• _Required action_
Return only the stretch of the material below that begins with the line containing "K2CdSnCl6 (space group" and ends with the line containing "orthorhombic InSbTe$_3$ (space", exactly; both of those lines belong to it.
Recorded data below:
MoNi3 (space group Pm-3n) by GAM -> average volume per atom 12 Å3/atom [expt.: MoNi3 (Pmmn): volume = 11.90 Å³/atom (diffraction)]
K2CdSnCl6 (space group R3) by hybrid DFT (HSE06) -> average volume per atom 30 Å3/atom
orthorhombic InSbTe$_3$ (space group #36) by HSE06+D3 -> average volume per atom 32 Å3/atom
BiSb2Te4 (space group R-3m) by r2SCAN+rVV10 -> average volume per atom 33 Å3/atom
End of Recorded data.
• _Response_
K2CdSnCl6 (space group R3) by hybrid DFT (HSE06) -> average volume per atom 30 Å3/atom
orthorhombic InSbTe$_3$ (space group #36) by HSE06+D3 -> average volume per atom 32 Å3/atom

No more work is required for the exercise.